Does deleting a tensor to free up GPU memory also deletes the corresponding portion of the computational graph?

Hi,

I have a pytorch module, whose intermediate variables occupy a lot of memory.
In order to prevent the “CUDA [from being] out of memory” I’ve deleted one of the intermediate tensors dist to free up GPU memory via del dist. I was wondering whether deleting this tensor in such a way also deletes / disfigures the corresponding portion of the computational graph that autograd is building up in the forward pass?

class E_step(nn.Module):

   def __init__(self, std):
      super(E_step, self).__init__()
      self.std = std

   def forward(self, pi, mean, features):
      # uses current parameter estimates to evaluate the responsibilities
      # 
      # INPUTS:
      # 1) pi:        (tensor: shape = [N, K])
      # 2) mean:      (tensor: shape = [N, K, F])
      # 3) features:  (tensor: shape = [N, D, F])
      # 
      # RETURNS:
      # 1) log_posteriors: (tensor: shape = [N, D, K])
      
      N, K, F = mean.shape
      N, D, F = features.shape
      
      dist = torch.empty([N, D, K], out = torch.cuda.FloatTensor())
      for k in range(K):
         dist[:,:,k] = torch.norm(mean[:, k, :] - features, p = 2, dim = 2)
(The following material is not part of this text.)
| crystal | system | functional | shortest bond from adsorbate O to surface Ir [Å] |
|---|---|---|---|
| MeOH adsorbed on Ir(111), with a quarter layer of O in fcc hollows (2×2) | molecularly adsorbed at 0.98 per nm² | vdW-DF2 | 2.38 |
Calculated properties

- CH2NC on Al/Rh-terminated RhAl(110): rev-vdW-DF2 nearest surface Rh distance from adsorbate C 1.96 angstrom, longest carbon-nitrogen bond length in the adsorbate 1.43 angstrom, length of the C–H bond in the adsorbed state 1.10 angstrom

      log_probs_plus_log_pi = (-0.5 * F * torch.cuda.FloatTensor([2 * math.pi * self.std**2] + dist).log() + pi.log()
      
      ############### deleting this tensor to free up GPU memory ###############
      del dist
      #################################################################
      
      log_probs_plus_log_pi = log_probs_plus_log_pi.transpose(0, 1)
      
      return log_probs_plus_log_pi - torch.logsumexp(log_probs_plus_log_pi, dim = 2, keepdim = True)

It looks like you are never using dist, so deleting it won’t affect the computation graph.
However, you could also just remove the computation in the first place, if you don’t need it for further computation.

My bad, I missed out the dist when declaring the variable log_probs_plus_log_pi:

log_probs_plus_log_pi = (-0.5 * F * torch.cuda.FloatTensor([2 * math.pi * self.std**2] + dist).log() + pi.log()

Anyways, dist is definitely a part of the computational graph so what would happen if I deleted it from memory - would the backward pass be affected?

any updates on this?